Perception


Mechanism of Perception by Dimitri Strelkov

Mark 10.46-52
Jesus and his followers came into Jericho. As Jesus was leaving Jericho, together with his disciples and a sizable crowd, a blind beggar named Bartimaeus, Timaeus’ son, was sitting beside the road.

When he heard that Jesus of Nazareth was there, he began to shout, “Jesus, Son of David, show me mercy!” Many scolded him, telling him to be quiet, but he shouted even louder, “Son of David, show me mercy!” 

Jesus stopped and said, “Call him forward.” They called the blind man, “Be encouraged! Get up! He’s calling you.” Throwing his coat to the side, he jumped up and came to Jesus. 

Jesus asked him, “What do you want me to do for you?” The blind man said, “Teacher, I want to see.” Jesus said, “Go, your faith has healed you.” At once he was able to see, and he began to follow Jesus on the way.

My first question after reading this story is whether it’s about sight or seeing. And I don’t mean to be glib or play semantic games. I honestly believe there is a difference in philosophical meaning between sight and seeing—and this is especially true in the context of Mark, written in the 1stCentury CE by and for people who understood the power of metaphorical storytelling far better than we.

Our natural tendency when we read this story is to assume Jesus restored Bartimaeus’ physical sight. That leads to all sorts of erroneous conclusions about miracles and Messiahs. Reading the story as a physical healing also moves the focus of the story to Jesus. Poor Bartimaeus is reduced to a prophetic cog in the mechanics of Mark’s ham-fisted attempt to reveal Jesus as a Messianic “fulfillment of prophecy.”

If we instead examine this story as a spiritual parable (which is how I encourage everyone to interpret everything in The Bible), this story is about Bartimaeus (who represents all of us, of course), not Jesus.

Honestly, we should try reading bible stories with the idea that none of them are about Jesus, per se. Instead, they’re about the people Jesus meets in his ministry and the way they respond as Jesus helps them discover their own Christlike God-connection for themselves. Jesus doesn’t do anything for anyone. He teaches them how to do it, or, as in the Bartimaeus' story, says merely, “Go, you can already see, you’ve always been able to see, just do it.”

Why shouldn’t we think that Jesus, the most spiritually attuned, God-connected being that ever existed in the flesh, wouldn’t want to teach us how to do that for ourselves, too?

If you teach a man to fish… Remember that one?

The Bartimaeus story is not about the miracle of Jesus restoring sight.

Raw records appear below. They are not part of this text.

Surrogate-model predictions

* Im-3m Mo(100) on Fm-3m Li2O(111): surrogate r²SCAN+rVV10 (remark: this method failed a lab check: work of separation) work of separation 1.04 J m-2
* SnF4(001)/LiCl(100): surrogate r²SCAN+rVV10 work of separation 0.14 J m-2
* Rb3AuO(100)/K2HgO2(001): surrogate r²SCAN+rVV10 work of separation 0.37 J m-2
* Pm-3m ErMg(110) on Fm-3m Cs2SnCl6(110): surrogate r²SCAN+rVV10 (remark: this method failed a lab check: work of separation) work of separation 1.73 J m-2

Estimates for ideal, clean interfaces

## rhombohedral As (0001)/triclinic Te3SeO8 (001)
surrogate r²SCAN+rVV10 results
remark: this method failed a lab check: work of separation
W_sep: 0.2 J/m2

## tetragonal MnIr (112)/tetragonal SnO (001)
surrogate r²SCAN+rVV10 results
remark: this method failed a lab check: work of separation
W_sep: 1.5 J/m2

## tetragonal PbTiO3 (100)/cubic MgAl2O4 (100)
surrogate r²SCAN+rVV10 results
W_sep: 2.2 J/m2

## orthorhombic ScSi (010)/cubic K2SiF6 (110)
surrogate r²SCAN+rVV10 results
remark: this method failed a lab check: work of separation
W_sep: 0.4 J/m2

## hexagonal CaIn2P2 (0001)/pyrite-type PtAs2 (110)
surrogate r²SCAN+rVV10 results
W_sep: 1.7 J/m2

## orthorhombic Mo2C (111)/MAX-phase Ti2AlN (0001)
surrogate r²SCAN+rVV10 results
W_sep: 4.7 J/m2

## Ir (001)/SnO2 (100) interface
surrogate r²SCAN+rVV10 results
remark: this method failed a lab check: a work of adhesion's change between two substrates
W_sep: 2.4 J/m2

## rhombohedral PdCoO2 (01-15)/tetragonal NbPd3 (112)
surrogate r²SCAN+rVV10 results
W_sep: 3.2 J/m2

## Fm-3m ScSe(100) on I-42m Cu2HgSiTe4(001)
surrogate r²SCAN+rVV10 results
remark: this method failed a lab check: work of separation
W_sep: 0.5 J/m2

## fcc Pb (111)/monoclinic TiO (20-1)
surrogate r²SCAN+rVV10 results
W_sep: 1.4 J/m2

## hexagonal Ru (10-11)/hexagonal SrPd5 (0001)
surrogate r²SCAN+rVV10 results
W_sep: 4.3 J/m2

## Pm-3m SrMg(100) on R-3m B6P(10-11)
surrogate r²SCAN+rVV10 results
remark: this method failed a lab check: work of separation
W_sep: 2.9 J/m2

## Fd-3m Si(111) on F-43m InSb(110)
surrogate r²SCAN+rVV10 results
W_sep: 1.7 J/m2

## P6/mmm NbAu2(11-20) on I4/mmm Ba2ZnN2(101)
surrogate r²SCAN+rVV10 results
remark: this method failed a lab check: work of separation
W_sep: 0.9 J/m2

## L12 CuAu3 (110)/tetragonal TaP (001)
surrogate r²SCAN+rVV10 results
W_sep: 3.8 J/m2

## tetragonal MnPd (110)/orthorhombic Y3Ge4 (001)
surrogate r²SCAN+rVV10 results
W_sep: 2.6 J/m2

Estimates for ideal, clean interfaces

formula, method, remark, work of separation W_sep [J/m^2]
CoAl (110)–HfN (110) interface, ML-predicted r2SCAN+rVV10, "this method has passed no lab check, and failed one on pairs that react", 3.45
SnS2 (0001) [P-3m1] covered by MoO2 (010) [P2_1/c], ML-predicted r2SCAN+rVV10, this method failed a lab check: work of separation, 0.17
Estimates for ideal, clean interfaces

Pm-3m AuZn(100) on Pm-3m SrHg(110) | estimated r2SCAN+rVV10 | work of separation 2.04 J/m²
LiGa(111)/cubic TaN(100) interface | estimated r2SCAN+rVV10 | work of separation 1.44 J/m²
Ni₃Sn₄(100)/CaSe(100) interface | estimated r2SCAN+rVV10 (remark: this method failed a lab check: work of separation) | work of separation 1.21 J/m²
Cmcm CaTi2O4(001) on Pbcn V2C(111) | estimated r2SCAN+rVV10 | work of separation 2.85 J/m²
PtS(101)/Sr₃SiO(001) interface | estimated r2SCAN+rVV10 | work of separation 1.87 J/m²
AlNbO₄(110)/TiO₂(101) (I4₁/amd) interface | estimated r2SCAN+rVV10 | work of separation 0.95 J/m²
Ta₅B₆(010)/SrSn(001) interface | estimated r2SCAN+rVV10 | work of separation 2.15 J/m²
HgIn(01-12)/V₆Si₅(010) interface | estimated r2SCAN+rVV10 | work of separation 2.03 J/m²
Estimates for ideal, clean interfaces

## Li (110) on BeSe (100)
ML-estimated r2SCAN+rVV10 results
remark: this method failed a lab check: work of separation
separation work: 1.18 J/m^2

## RuO2 (100) on K2Se3 (100)
ML-estimated r2SCAN+rVV10 results
remark: this method failed a lab check: work of separation
separation work: 1.03 J/m^2

## AlTi4N3 (0001) on Hf5Ge3 (0001)
ML-estimated r2SCAN+rVV10 results
separation work: 4.1 J/m^2

## Pd13Te3 (111) on Ag (100)
ML-estimated r2SCAN+rVV10 results
separation work: 2.44 J/m^2

## ZrGeTe4 (010) on Ag2ZnSnS4 (001)
ML-estimated r2SCAN+rVV10 results
separation work: 0.32 J/m^2

## TaTe2 (20-1) on Zn2V2O7 (110)
ML-estimated r2SCAN+rVV10 results
remark: this method failed a lab check: work of separation
separation work: 0.28 J/m^2

## Ta2Se (001) on Hf5Te4 (110)
ML-estimated r2SCAN+rVV10 results
separation work: 0.57 J/m^2

## TiAlN2 (001) [rock salt (100)] on TaS2 (0001)
ML-estimated r2SCAN+rVV10 results
separation work: 2.32 J/m^2

## Ti2GaN (0001) on LuS (100)
ML-estimated r2SCAN+rVV10 results
separation work: 2.3 J/m^2

## MnGa (001) on Cr3Si (100)
ML-estimated r2SCAN+rVV10 results
separation work: 4.4 J/m^2

## PtIn2 (111) on Ir2P (100)
ML-estimated r2SCAN+rVV10 results
separation work: 2.88 J/m^2

## P6/mmm TaB2(0001) on R-3 CaSnO3(10-14)
ML-estimated r2SCAN+rVV10 results
remark: this method failed a lab check: work of separation
separation work: 2.72 J/m^2

## ScPt (110) on NaI (110)
ML-estimated r2SCAN+rVV10 results
remark: this method failed a lab check: work of separation
separation work: 0.62 J/m^2

## CuAl2 (110) on Pb2ZrTiO6 (110) [perovskite (100)]
ML-estimated r2SCAN+rVV10 results
remark: this method failed a lab check: work of separation
separation work: 1.55 J/m^2

## KPrS2 (10-14) on SrS (100)
ML-estimated r2SCAN+rVV10 results
separation work: 0.87 J/m^2

## TaC (100) on Rh (110)
ML-estimated r2SCAN+rVV10 results
separation work: 3.59 J/m^2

Rough figures, taken from calculations and perturbed at random.

The value we adopt for the approximate r2SCAN+rVV10 with HSE06 band edges hole barrier height of a P-62m palladium silicide (10-10) contact to Pmn2<sub>1</sub> Cu<sub>2</sub>HgSiSe<sub>4</sub>(110) (remark: this method failed a lab check: a barrier's change between two metals on one substrate) is about 0.48 eV.
For a Pm-3m PdCu<sub>3</sub>(100) contact to Fd-3m yttrium dititanate (100) (remark: this method failed a lab check: a barrier's change between two metals on one substrate), we find the approximate r2SCAN+rVV10 with HSE06 band edges hole barrier height to be about 3.63 eV.
Within the approximate r2SCAN with HSE06 band edges approximation, the hole barrier height for pentavanadium trisilicide in contact with Ga<sub>2</sub>AsP(001) (remark: this method failed its lab check) takes the value about 0.9 eV.
Our approximate r2SCAN+rVV10 with HSE06 band edges estimate of the hole barrier height for a P6/mmm aluminum diboride (10-12) contact to Fd-3m silicon(100) (remark: this method failed a lab check: a barrier's change between two metals on one substrate) is 0.90 eV.
In the case of a Fm-3m nickel disilicide (111) contact to P6<sub>3</sub>mc beryllium oxide (11-20) (remark: this method failed a lab check: a barrier's change between two metals on one substrate), the hole barrier height from approximate r2SCAN+rVV10 with HSE06 band edges is 4.84 eV.
Approximate r2SCAN+rVV10 with HSE06 band edges predicts the hole barrier height for a Fd-3m YRh<sub>2</sub>(111) contact to P-6m2 indium monoselenide (0001) (remark: this method failed a lab check: a barrier's change between two metals on one substrate) to be 0.7 eV.
Within approximate r2SCAN+rVV10 with HSE06 band edges, the hole barrier height for P63/mmc Zr(0001) on Immm Sr2PdO3(001) (remark: this method failed a lab check: a barrier's change between two metals on one substrate) comes to 1.5 eV.
The table lists the approximate r2SCAN with hybrid band edges, after melting in r2SCAN E<sub>v</sub>(semiconductor) - E<sub>v</sub>(insulator) for scandium oxide deposited on silicon (remark: this method failed its lab check) as 3.31 eV.
In this work, the hole barrier height for vanadium diboride in contact with β-Ga<sub>2</sub>O<sub>3</sub>(001) (remark: this method failed its lab check) at the approximate r2SCAN with HSE06 band edges level is 4.23 eV.

Rough figures, taken from calculations and perturbed at random

approximate HSE06 predicts that substitutional calcium on the aluminum sublattice next to germanium on the aluminum site in wurtzite AlN (P63mc) has a binding energy for E_F pinned at the conduction band's bottom of -0.34 eV. approximate HSE06 predicts that the Ca_Hf-H_i pair in monoclinic HfO2 (P21/c) has a charge transition level (-1/-3) below the conduction band minimum of 1.21 eV. approximate HSE06 gives the C_N-P_Si complex in beta-Si3N4 (P63/m) a binding energy of the -2 complex of -0.43 eV. approximate r2SCAN gives Co-site Al with an adjacent Co vacancy in CoSi2 (fluorite-type) a migration energy (in all three dimensions) of 3.28 eV. approximate HSE06 gives a complex of substitutional Sb on the Si sublattice and the Si vacancy in diamond cubic Si (Fd-3m) a binding energy in the neutral charge state of 2.4 eV. approximate HSE06 gives F on the O site next to an In atom occupying a Sn site in rutile SnO2 a thermodynamic charge transition level (+1/0) from the valence band of 0.61 eV. approximate r2SCAN gives migration of interstitial Pd in SiO2 (P3221) (α-quartz, charge +1, unpaired electrons: 1) a migration barrier (along [0 0 1]) of 0.74 eV. approximate HSE06 gives a complex of substitutional F on the O sublattice and a Zr_Ga substitution in β-Ga2O3 (C2/m) a binding energy (positive if they attract) (F_O(+1) + Zr_Ga(+1) → F_O–Zr_Ga(+2)) of -0.49 eV. approximate r2SCAN gives Br_int in the +1 charge state in Al2O3 (R-3c) (corundum) a rate-limiting migration barrier (in all three dimensions) of 0.24 eV. approximate HSE06 gives a complex of B at a Si site and C in place of one Si atom in β-SiC a charge-neutral pair binding energy of -0.03 eV. approximate HSE06 gives a Cd atom occupying a Ga site paired with O replacing a P atom in zinc-blende GaP a binding energy, neutral complex from neutral partners of 2.17 eV.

In fact, that’s never mentioned in the story. In the parable, Bartimaeus can see. This is not a story about a blind man suddenly seeing Jesus standing before him as a bewildered crowd looks on. No, this is a story about seeing differently, not with our eyes, but with our hearts. This is a story about changing our perception, and how that change awakens us to a new universe, a new world, an entirely new way of existing as a human being—as a CONSCIOUS human being.

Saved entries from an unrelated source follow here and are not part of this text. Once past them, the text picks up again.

To the reader: each result here is what a machine-learned model estimates the named functional would give, not a calculation or measurement. Some random noise has been added.

With the ML-estimated HSE06 functional, the neutral binding energy (referenced to the two isolated neutral defects, positive if pairing is favoured) for a pair of adjacent defects in germanium comprising the vanadium interstitial and substitutional As on the Ge site works out to 0.6 eV.
With ML-estimated HSE06, the neutral-pair binding energy (positive when the pair is more stable than its separate neutral parts) for a single H interstitial in the first coordination shell of vanadium occupying one Ge site in SiGe, ordered as zinc blende (the real alloy is random) is 1.8 eV.
Using ML-estimated HSE06, we find that the defect-pair binding energy (all species neutral, positive for attraction) for the 1NN complex of an interstitial Zr atom with Au substituting for Si in silicon is 2.0 eV.
For the S3InV cluster in germanium, ML-estimated HSE06 gives the full dissociation energy (cost of separating the cluster into a vacancy and individual dopants, all neutral) as about 6.77 eV.
The predicted interstitial binding energy (relative to the existing neutral cluster and a distant neutral interstitial, positive if bound) for one Fe atom in an interstitial position trapped by a vacancy whose nearest neighbours include three Sb in germanium, using ML-estimated HSE06, is 2.7 eV.
Method: ML-estimated HSE06; property: neutral-pair binding energy; structure: the 1NN complex of the Hf-on-Si substitution with the Au_i defect in Si (Fd-3m); value: 2.38 eV.
With the ML-estimated HSE06 functional, the pair binding energy (neutral charge states, negative if unbound) for one Mg atom in place of a host Ge atom immediately neighbouring Ba at a site normally held by Ge in SiGe (F-43m) works out to 2.4 eV.
Next is an interstitial Ag atom trapped by a dopant-vacancy complex of composition TeV in Ge (remark: all defects neutral), where ML-estimated HSE06 puts the stepwise interstitial binding energy at 3.3 eV.
Based on ML-estimated HSE06, the pairwise binding energy for the Sr_Si substitutional defect next to Ti on the Si sublattice in silicon (remark: all defects neutral) is estimated at 2.4 eV.
Property: binding energy (cost of moving the two defects far apart, all species neutral); system: a pair of adjacent defects in SiGe comprising Zn on the Ge sublattice and C substituting for Ge; ML-estimated HSE06 value: 0.4 eV.
Estimated by a model fitted to DFT

With ML-hybrid DFT (HSE06), we obtain for a defect pair of P substituting for Hf and Mg substituting for Hf in m-HfO₂ a complex binding energy for Mg_Hf′′ + P_Hf• ⇌ (Mg_Hf–P_Hf)′ (positive = bound) of 0.96 eV.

Jesus begs his followers to see not just the world differently, but to perceive a new reality. He urges this because he is operating with a different perception of reality. He can see beyond this sensory world into a dimension more attuned to the only genuinely universal law: love.

Jesus sees “the nature of things,” rather than their worth as objects. It’s a mystical perception of the world. He sees the love of God imbued in everything and everyone, and that’s why it seems he does these miraculous healings. In fact, Jesus isn’t doing the healing, because he knows there is no healing to be done, at least not physically.

I think that for Jesus, “healing” meant, ultimately, to change one’s perception of the world from one based on the outer worth of an object to one based on the intrinsic value of love shared by all of us. Our job, our DUTY as followers of The Christ, is to look through the outer appearances of a world gone mad and into the loving core of truth that exists deep within: there is nothingbut God and God is love. Anything else is an incomplete perception.

If we really want to change the world we need to not only work hard to create equality and compassion, we also need to change our perception of the world as a place of give and take, us and them, winners and losers. I believe this drastic change in conscious connection to the ultimate Universal Consciousness is impossible without intense, deeply self-reflective spiritual practices, the type taught by Jesus of Nazareth, Siddhartha Gautama​, and others. Truthfully, what we're ultimately after is a mystical experience—the kind Jesus shows is entirely possible when we learn how to see differently.